Visible mending is having a moment – but Shannon and Jason take it somewhere else entirely. In this four-hour workshop rooted in their latest book, Mending Handbook, you will explore mending not as a chore but as an artistic practice: one where every worn hem, fraying edge, and well-loved textile becomes an opportunity for intentional creative expression.
If you can hold a needle, you can do this.

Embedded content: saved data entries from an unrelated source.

Estimates from a network trained on simulations for known or invented materials

The (001) facet of K3LiAg2Bi2 [C2/m] was studied in ML-r²SCAN, where its ionisation energy equals 2.83 eV.

ScGa3N4 [Cmc21] was studied in ML-HSE06, where its formation energy equals -0.80 eV atom⁻¹.

Pt7ZnNi2 [I4/mmm] was studied in ML-r²SCAN, where its predicted energy gap equals 0.00 eV.

Ag2ZrF6 [C2/c] was studied in ML-HSE06, where its predicted energy gap equals 4.37 eV.

the interface of β-Al0.5In0.25Ga1.25O3 with β-(Al0.75Ga0.25)2O3 (substrate: β-Ga2O3(010)) was studied in an ML model of a dielectric-dependent hybrid with spin–orbit coupling (remark: this method failed a lab check), where its Ev(β-Al0.5In0.25Ga1.25O3) - Ev(β-Al1.5Ga0.5O3) equals 0.23 eV.

the Sc(0001)–single-layer SnS interface was studied in ML-r2SCAN+rVV10 with HSE06 band edges (remark: this method failed a lab check), where its n-SBH equals 0.95 eV.

Within ML-r2SCAN+rVV10, a BaSe(100)/Sb2Te3(0001) junction (remark: this method failed a lab check) is found to have a work of interfacial separation of 0.33 J/m2.

a GaP(110)/LuNiSb(110) junction was studied in ML-r2SCAN+rVV10 (remark: this method failed a lab check), where its work of interfacial separation equals 1.41 J/m2.

Within ML-r2SCAN+rVV10, RaSnS3 [I4/mcm] is found to have a rigidity modulus of 30.7 GPa.

Within ML-r²SCAN, NaYF4 [I41/amd] (remark: without LO-TO splitting) is found to have a highest Γ-point phonon frequency of 450 cm⁻¹.

a-La13Se62S25 (at.%) was studied in ML-r2SCAN+rVV10 (remark: a learned potential made the glass), where its ΔE_form equals -0.35 eV atom⁻¹.

Within ML-r²SCAN, MnSePt2Al4 [Imm2] is found to have a K0 of 100 GPa.

Within ML-HSE06, Mg substituting for Al (MgAl) in Sr2AlSiP [P21/m] (remark: further charges may be stable) is found to have an E(0/-) - E_VBM of 0.03 eV.

Within ML-r²SCAN, amorphous Co53Ni24Zr17Al6 (remark: a learned potential made the glass) is found to have a dens. of 8.08 g/cm^3.

Within ML-r2SCAN+rVV10, the (01-12) facet of InGe3Te [P3m1] is found to have a specific surface energy of 0.74 J/m2.

Mg4Ti5O14 [C2/c] was studied in ML-r²SCAN, where its CBM effective mass equals 3.6 m₀.

amorphous ZrO2 with a crystalline MoTiC2 overlayer was studied in ML-r²SCAN (remark: a learned potential made the glass; this method failed a lab check), where its effective gate work function φm,eff equals 4.19 eV.

The (010) facet of Sm2PdAu [Pmmm] was studied in ML-r²SCAN, where its WF equals 3.31 eV.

Rooted in the Japanese philosophy of Mottainai – the belief that nothing should be wasted and everything has inherent value – this workshop invites you to see worn and fraying textiles not as problems to solve but as surfaces waiting for something new. Working with a curated selection of fabric samples and guided by a few foundational stitches – seed stitch, fern stitch, chain stitch, and running stitch – you will move at your own pace through guided practice and open exploration, building samples that live at the intersection of practical visible mending and textile art. This is not a project class with a prescribed outcome. It is a space to experiment, play, and discover what mending looks like in your hands. If you have a beloved garment you have been meaning to repair or reimagine, bring it along – Shannon and Jason will be on hand to offer guidance whenever you want it.

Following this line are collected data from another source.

Approximate values from a learned model for possibly hypothetical materials (not calculations).

amorphous Si47Sc42Ti11 oxynitride with 17% N by ML-r²SCAN (remark: a learned potential made the glass) => formation energy -2.89 eV/atom
a-Se-Sb (34 at.% Sb, balance Se) by ML-r2SCAN+D3 (remark: a learned potential made the glass) => formation energy -0.14 eV/atom
amorphous Se73Y20Ga7 oxynitride with 40% N by ML-r²SCAN (remark: a learned potential made the glass) => formation energy -1.42 eV/atom
amorphous As19Si4Ge3S74 by ML-r2SCAN+D3 (remark: a learned potential made the glass) => formation energy -0.09 eV/atom
amorphous Mg41As41Sn10Ti8 oxynitride with 40% N by ML-r²SCAN (remark: a learned potential made the glass) => formation energy -1.76 eV/atom
a-S-Ge-As (17 at.% Ge and 15 at.% As, balance S) by ML-r2SCAN+D3 (remark: a learned potential made the glass) => formation energy -0.16 eV/atom
a-Si-As-Te-Ga (22 at.% As, 13 at.% Te and 6 at.% Ga, balance Si) by ML-r2SCAN+D3 (remark: a learned potential made the glass) => formation energy -0.17 eV/atom
a-SiAlScON (22.5 at.% Si, 13.8 at.% Al, 3.2 at.% Sc, 40.5 at.% O and 20 at.% N) by ML-r²SCAN (remark: a learned potential made the glass) => formation energy -2.36 eV/atom
amorphous Ti49Si47Y4 oxide by ML-r²SCAN (remark: a learned potential made the glass) => formation energy -2.98 eV/atom
a-SiYMgON (28.2 at.% Si, 7 at.% Y, 3.9 at.% Mg, 40.8 at.% O and 20.1 at.% N) by ML-r²SCAN (remark: a learned potential made the glass) => formation energy -2.40 eV/atom
a-SiMgON (27.9 at.% Si, 12.6 at.% Mg, 41.7 at.% O and 17.9 at.% N) by ML-r²SCAN (remark: a learned potential made the glass) => formation energy -2.30 eV/atom
amorphous As75Mg25 oxynitride with 18% N by ML-r²SCAN (remark: a learned potential made the glass) => formation energy -1.82 eV/atom
a-TaGeSrON (19.7 at.% Ta, 9.5 at.% Ge, 7.3 at.% Sr, 39.4 at.% O and 24.1 at.% N) by ML-r²SCAN (remark: a learned potential made the glass) => formation energy -2.08 eV/atom
a-SiBaSrAlON (17.2 at.% Si, 12.1 at.% Ba, 7.3 at.% Sr, 6.5 at.% Al, 43.9 at.% O and 13.1 at.% N) by ML-r²SCAN (remark: a learned potential made the glass) => formation energy -2.66 eV/atom
a-Se-As-Ge-Si (24 at.% As, 9 at.% Ge and 5 at.% Si, balance Se) by ML-r2SCAN+D3 (remark: a learned potential made the glass) => formation energy -0.12 eV/atom
amorphous silicon scandium strontium oxide (Si₀.₅₇Sc₀.₃₁Sr₀.₁₂O₁.₇₂₅) by ML-r²SCAN (remark: a learned potential made the glass) => formation energy -3.21 eV/atom
a-S-Ge-Si (36 at.% Ge and 10 at.% Si, balance S) by ML-r2SCAN+D3 (remark: a learned potential made the glass) => formation energy -0.30 eV/atom
amorphous Al30Sr26Ta25Si19 oxide by ML-r²SCAN (remark: a learned potential made the glass) => formation energy -3.14 eV/atom
a-ScTaON (32.5 at.% Sc, 7.1 at.% Ta, 47.7 at.% O and 12.7 at.% N) by ML-r²SCAN (remark: a learned potential made the glass) => formation energy -2.89 eV/atom
amorphous Sb78Ta15Al7 oxynitride with 21% N by ML-r²SCAN (remark: a learned potential made the glass) => formation energy -1.67 eV/atom
a-Se-As-Ga-Te (37 at.% As, 11 at.% Ga and 9 at.% Te, balance Se) by ML-r2SCAN+D3 (remark: a learned potential made the glass) => formation energy -0.13 eV/atom
a-SiAlTiON (30.8 at.% Si, 3.7 at.% Al, 2.6 at.% Ti, 44 at.% O and 18.9 at.% N) by ML-r²SCAN (remark: a learned potential made the glass) => formation energy -2.30 eV/atom
amorphous Mg70La12Si12Y6 oxide by ML-r²SCAN (remark: a learned potential made the glass) => formation energy -3.02 eV/atom
a-Se-Ge-Sb-As (14 at.% Ge, 10 at.% Sb and 3 at.% As, balance Se) by ML-r2SCAN+D3 (remark: a learned potential made the glass) => formation energy -0.10 eV/atom
amorphous As53Sr47 oxide by ML-r²SCAN (remark: a learned potential made the glass) => formation energy -2.50 eV/atom
a-Te-Ge-Si (26 at.% Ge and 12 at.% Si, balance Te) by ML-r2SCAN+D3 (remark: a learned potential made the glass) => formation energy 0.05 eV/atom
a-Te-Se-Ge (14 at.% Se and 3 at.% Ge, balance Te) by ML-r2SCAN+D3 (remark: a learned potential made the glass) => formation energy 0.10 eV/atom
amorphous silicon aluminum oxide (Si₀.₈₅Al₀.₁₅O₁.₉₂₅) by ML-r²SCAN (remark: a learned potential made the glass) => formation energy -2.92 eV/atom
a-Se-Ga-Ge (12 at.% Ga and 7 at.% Ge, balance Se) by ML-r2SCAN+D3 (remark: a learned potential made the glass) => formation energy -0.16 eV/atom
amorphous As16S84 by ML-r2SCAN+D3 (remark: a learned potential made the glass) => formation energy 0.02 eV/atom
a-TeON (37.1 at.% Te, 40.3 at.% O and 22.6 at.% N) by ML-r²SCAN (remark: a learned potential made the glass) => formation energy -1.00 eV/atom
amorphous As77Al23 oxide by ML-r²SCAN (remark: a learned potential made the glass) => formation energy -2.13 eV/atom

Shannon and Jason will bring finished works to inspire and ground the work, including pieces that began as repairs and became something else entirely.
The workshop is designed with breathing room built in – this is not a race. All materials are included in a kit provided at the workshop. No prior textile experience is required.

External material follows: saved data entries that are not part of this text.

Predictions of a model fitted to DFT for known or invented materials.

Formula  Functional  Remark  Hole barrier from the first layer into the second [eV]
Bi0.5Y0.5LuO3/Ba0.5Sr0.5Zr0.75Sn0.25O3 interface, pseudomorphic on BiInO3(001)  an ML model of a dielectric-dependent hybrid+SOC  this method failed a lab check  1.47
BiGaO3/K0.5Ag0.5TaO3 on Sr0.5Pb0.5SnO3(001)  an ML model of a dielectric-dependent hybrid+SOC  this method failed a lab check  0.55
KNbO3/NaSb0.5Ta0.5O3 interface, pseudomorphic on SrTiO3(001)  an ML model of a dielectric-dependent hybrid+SOC  this method failed a lab check  0.62
KTa0.25Sb0.75O3/Sr0.5Pb0.5HfO3 on LaAlO3(001)  an ML model of a dielectric-dependent hybrid+SOC  this method failed a lab check  -1.87
K0.5Ag0.5SbO3/PbGeO3 on KTaO3(001)  an ML model of a dielectric-dependent hybrid+SOC  this method failed a lab check  -0.37
PbHfO3/BaTiO3 on SrHf0.75Sn0.25O3(001)  an ML model of a dielectric-dependent hybrid+SOC  this method failed a lab check  0.46
BaTi0.25Zr0.75O3/YInO3 interface, pseudomorphic on Ca0.5Pb0.5Sn0.5Ti0.5O3(001)  an ML model of a dielectric-dependent hybrid+SOC  this method failed a lab check  -0.41
β-In0.25Al0.75GaO3/β-Ga0.75Al1.25O3 interface, pseudomorphic on β-Al0.5Ga1.5O3(010)  an ML model of a dielectric-dependent hybrid+SOC  this method failed a lab check  0.10
β-Al0.25In0.25Ga1.5O3/β-Al0.75In0.5Ga0.75O3 interface, pseudomorphic on β-Al0.75In0.25GaO3(010)  an ML model of a dielectric-dependent hybrid+SOC  this method failed a lab check  -0.03
β-In0.5Ga1.5O3/β-Al0.75In0.25GaO3 on β-Ga2O3(−201)  an ML model of a dielectric-dependent hybrid+SOC  this method failed a lab check  0.28
NaSbO3/Ca0.5Pb0.5Sn0.75Ge0.25O3 interface, pseudomorphic on LaScO3(001)  an ML model of a dielectric-dependent hybrid+SOC  this method failed a lab check  -1.16
β-Ga1.75Al0.25O3/β-Ga2O3 interface, pseudomorphic on β-Al0.75In0.25GaO3(001)  an ML model of a dielectric-dependent hybrid+SOC  this method failed a lab check  0.00
β-Ga1.5Al0.5O3/β-AlGa0.5In0.5O3 interface, pseudomorphic on β-Al0.75In0.25GaO3(−201)  an ML model of a dielectric-dependent hybrid+SOC  this method failed a lab check  -0.26
Pb0.5Sr0.5TiO3/LaScO3 interface, pseudomorphic on Sr0.5Pb0.5Zr0.25Ti0.75O3(001)  an ML model of a dielectric-dependent hybrid+SOC  this method failed a lab check  0.96
BaTiO3/Pb0.5Ba0.5TiO3 interface, pseudomorphic on PrScO3(001)  an ML model of a dielectric-dependent hybrid+SOC  this method failed a lab check  -0.48
Bi0.5Y0.5ScO3/KNbO3 interface, pseudomorphic on PbSnO3(001)  an ML model of a dielectric-dependent hybrid+SOC  this method failed a lab check  0.46
BiYO3/KSb0.5Nb0.5O3 interface, pseudomorphic on Ba0.5Pb0.5Hf0.5Ti0.5O3(001)  an ML model of a dielectric-dependent hybrid+SOC  this method failed a lab check  1.18
AgNbO3/KNbO3 on LSAT(001)  an ML model of a dielectric-dependent hybrid+SOC  this method failed a lab check  1.02
β-Ga0.5Al1.5O3/β-Ga0.75Al1.25O3 interface, pseudomorphic on β-Ga2O3(010)  an ML model of a dielectric-dependent hybrid+SOC  this method failed a lab check  -0.06
β-Al0.25In0.25Ga1.5O3/β-Ga0.5Al1.5O3 interface, pseudomorphic on β-Ga2O3(−201)  an ML model of a dielectric-dependent hybrid+SOC  this method failed a lab check  0.49
β-Ga0.75Al1.25O3/β-Al1.5In0.25Ga0.25O3 interface, pseudomorphic on β-In0.5Ga1.5O3(−201)  an ML model of a dielectric-dependent hybrid+SOC  this method failed a lab check  0.02
β-Ga1.5In0.5O3/β-Al0.5In0.25Ga1.25O3 interface, pseudomorphic on β-Ga2O3(−201)  an ML model of a dielectric-dependent hybrid+SOC  this method failed a lab check  0.17
β-Ga2O3/β-Ga1.75Al0.25O3 interface, pseudomorphic on β-Al0.75In0.25GaO3(−201)  an ML model of a dielectric-dependent hybrid+SOC  this method failed a lab check  0.01
BaTi0.25Zr0.75O3/Pb0.5Sr0.5TiO3 interface, pseudomorphic on SrTiO3(001)  an ML model of a dielectric-dependent hybrid+SOC  this method failed a lab check  -1.27
NaSb0.5Ta0.5O3/Ca0.5Ba0.5TiO3 interface, pseudomorphic on SrTiO3(001)  an ML model of a dielectric-dependent hybrid+SOC  this method failed a lab check  -0.93
PbTi0.75Zr0.25O3/Ba0.5Sr0.5Sn0.75Ge0.25O3 interface, pseudomorphic on PbTiO3(001)  an ML model of a dielectric-dependent hybrid+SOC  this method failed a lab check  1.47
LaGaO3/LaScO3 interface, pseudomorphic on SrTiO3(001)  an ML model of a dielectric-dependent hybrid+SOC  this method failed a lab check  -0.14
Pb0.5Sr0.5TiO3/NaNb0.5Ta0.5O3 interface, pseudomorphic on SrTiO3(001)  an ML model of a dielectric-dependent hybrid+SOC  this method failed a lab check  1.33
Ba0.5Pb0.5Hf0.5Ti0.5O3/LaScO3 interface, pseudomorphic on La0.5Bi0.5Al0.25In0.75O3(001)  an ML model of a dielectric-dependent hybrid+SOC  this method failed a lab check  0.55
AgNb0.25Ta0.75O3/LaGaO3 interface, pseudomorphic on SrHfO3(001)  an ML model of a dielectric-dependent hybrid+SOC  this method failed a lab check  0.62
Sr0.5Ca0.5Zr0.5Ti0.5O3/NaSbO3 on KTa0.75Nb0.25O3(001)  an ML model of a dielectric-dependent hybrid+SOC  this method failed a lab check  0.40
AgNbO3/BiScO3 on SrSnO3(001)  an ML model of a dielectric-dependent hybrid+SOC  this method failed a lab check  0.11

Shannon Roudhán and Jason Bowlsby are Seattle-based multidisciplinary artists, authors, and educators working across reclaimed textiles, sashiko, boro, wearable art, painting, and pen and ink. Authors of more than fifteen books – including Mending Handbook (C&T Publishing, 2026) – and researchers with the Seattle Art Museum and the Amuse Museum in Japan, their practice is rooted in the Japanese philosophy of Mottainai: nothing wasted, everything in conversation.